Most optimal, however, is if Biagini can stick, and club’s belief in him is why he accepted the trip to the minors in the first place.
“The fact that this organization feels that I am worth giving that opportunity to is not something that’s given to everybody,” he said. “This organization has been incredibly honest, treated me almost unfairly in a positive way ever since I’ve been here. I’ve had some struggles this year but they told me they see my potential. So they built up some goodwill equity with me (and) in turn my trust for them is there because they’ve kept their word and done everything for me. … I think this is the best way I can take advantage of that.”
Biagini is already a proven commodity as a solid leverage reliever, but his effectiveness last year made the possibility of him being stretched out a tantalizing one, especially since the Blue Jays were painfully thin behind their starting five in the rotation. That weakness was exposed when Sanchez and Happ hit the disabled list in April, and once the stopgap options proved faulty, Biagini was thrown into the rotation midstream and forced to build up on the fly.
He went 2-7 with a 5.60 ERA over 11 starts, returning to the bullpen once everyone was healthy. But the trade of Francisco Liriano and Sanchez’s ongoing absence left more voids, and with the Blue Jays on the periphery of post-season contention, he was sent down to prepare properly this time.

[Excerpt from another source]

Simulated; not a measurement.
{"formula": "GdRhTe", "space_group": "F-43m", "property": "refractive index and optical absorption", "method": {"name": "r²SCAN by independent particles, moved to HSE06's gap, without excitons, local fields, phonons or spin–orbit coupling", "program": "dft", "known_error": "We have no test on magnets, and in our tests on 54 other crystals with direct gaps over 1.2 eV, it missed the refractive index measured below the gap by 3% on average."}, "notes": ["In a magnet one shift for all transitions is crude, and those within an ion's own shell, which colour many such crystals, are missing. r²SCAN misplaces the f levels of Gd, so the transitions from or to them are unreliable.", "Spin–orbit coupling, which is left out, may change the gap and this spectrum.", "The onsets share the error of HSE06's gap. In our tests on 13 compounds of Ru, Rh or Os without moments, to which it gave under 2.3 eV, HSE06's gap was always wider than the measured one, by 0.35 eV on average.", "The remaining notes are on the crystal's structure and ground state.", "r²SCAN can choose the wrong magnetic order, or give one to a crystal that really has none."], "caution": "Some of these results are doubtful; see the notes after them.", "values": {"refractive_index_at_long_wavelengths": 3.72, "electronic_permittivity": 13.8, "refractive_index_at_589_nm": 4.2, "abbe_number": null, "onset_of_direct_absorption_at_1_per_μm_eV": 1.11, "onset_above_band_gap_eV": 0.32, "onset_of_direct_absorption_at_10_per_μm_eV": 1.65, "direct_absorption_at_589_nm_per_μm": 22, "efficiency_of_an_ideal_solar_cell_0.5_μm_thick_by_direct_absorption_percent": 20.4}, "structure": {"cell": {"a": 6.544}, "sites": [["Gd", "4a", 0, 0, 0], ["Rh", "4c", 0.25, 0.25, 0.25], ["Te", "4b", 0.5, 0.5, 0.5]], "relaxed_in": "r²SCAN", "starting_structure": "a calculated one from the Open Quantum Materials Database"}, "ground_state": {"method": "r²SCAN", "program": "dft", "energy_above_hull_meV_per_atom": 0, "magnetic_order": "ferromagnetic"}, "notes_on_the_results": {"notes": ["Every transition is moved up by 0.32 eV, which makes the least direct gap 0.98 eV, as in HSE06. The band gap in HSE06 is 0.79 eV, and without a phonon or the flip of a spin nothing is absorbed between the two.", "The transition across r²SCAN's least direct gap, at Γ, is allowed: its Kane energy 2|p|²/m is 2.78 eV, as a mean over polarisations. That is summed over the 3 transitions within about 0.03 eV of the lowest. Another strong transition lies only 0.12 eV higher, and isn't counted.", "Up to 8 eV, the mean ε₂, smoothed by 0.1 eV, has peaks of 16 at 2.9 eV, 18 at 4.1 eV and 12 at 5.1 eV.", "Light of 589 nm lies above the direct gap, so the index there is the real part of a complex one, which we haven't tested and which can change fast with the wavelength. The index doesn't rise from 656 nm to 486, where it is 4.29 and 4.09, so it has no Abbe number.", "Sunlight (AM1.5G) offers 55.3 mA/cm² above the band gap of 0.79 eV, of which a film 500 nm thick on a mirror, with no reflection at its front, absorbs 44.5 by direct transitions. With only the radiative loss of a perfect absorber with that gap, a film's efficiency would be 20.4%.", "HSE06 can hold up moments and open a false gap in a compound of a 4d or 5d metal that is really a metal, as many ruthenates and molybdates are.", "The remaining notes are on the crystal's structure and ground state.", "In r²SCAN, a gap as narrow as this crystal's is often half the real one, or less."]}, "run_times": {"this_property": ["HSE06 single point (3 atoms, 5×5×5 k-mesh, spin-polarised): 12 s on 16 vCPUs (AMD EPYC).", "PBEsol+U single point, 2 runs (3 atoms, 4×4×4 k-mesh, spin-polarised): 5 s each on 4 vCPUs (Intel Xeon).", "PBEsol+U search for the lowest filling of the orbitals (3 atoms, 4×4×4 k-mesh, spin-polarised, light settings): 4 s on 4 vCPUs (Intel Xeon Platinum 8259CL).", "HSE06 single point (3 atoms, 5×5×5 k-mesh, spin-polarised): 21 s on 16 vCPUs (AMD EPYC).", "r²SCAN single point with independent-particle optics (3 atoms, 8×8×8 k-mesh, 60 bands, k·p interpolation between the k-points, spin-polarised): 40 s on 4 vCPUs (AMD EPYC).", "r²SCAN single point with independent-particle optics (3 atoms, 8×8×8 k-mesh, 1 k-point for the optics, 23 empty bands, spin-polarised): 20 s on 4 vCPUs (AMD EPYC).", "Together these used 14 vCPU-minutes."]}}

“Baseball’s not always fair, life’s not always fair, we didn’t feel that was ideal but it was what we thought was best for the organization and the best for Joe at the time, given all the pieces of the equation,” general manager Ross Atkins said of Biagini’s first stint as a starter. “This time, we felt like we wanted to do a better job of controlling what’s best for Joe to give him the best chance to be a starter not only for this month and September, but for his career.”
Biagini pitched out of the stretch during his last stint as a starter and Atkins’ belief was that using the full windup, in concert with an improved routine between starts, would help with his command and aggressiveness.
Both came and went against the Twins, who pecked at him for nine hits and three walks. Of his 85 pitches, only 39 were fastballs, and they were often left middle-up.
He threw 29 curveballs – one of them his last pitch of the day that turned into the first of Byron Buxton’s three homers – and 17 change-ups. He got two swinging strikes on each of his curve and change, versus three on his heater, the pitch most pivotal for him.
“It still comes back to him establishing that fastball, pitching down in the zone, being able to incorporate his secondary stuff and not become too much of a finesse pitcher,” said pitching coach Pete Walker. “He was so successful out of the bullpen with that mindset of being aggressive, coming at guys, really establishing that fastball and pounding it. We still want him to pitch that way as a starter.”
The Blue Jays also want to give him more time to become used to being a starter, particularly on the mound where he sometimes looks to tinker perhaps more than necessary.
“It’s still something we’ve got to continue to work on. He certainly is meticulous and can overthink, it’s a good and bad trait to have,” said Walker. “Sometimes it can work for you because you’re willing to make some adjustments and do some things, but other times it can clutter your mind. For him, it’s keeping things simple, try not to overthink and overanalyze and really just use his pitches to the best of his ability.”
Biagini has five more starts this year to keep doing that, with plenty riding on the results both for himself and the Blue Jays.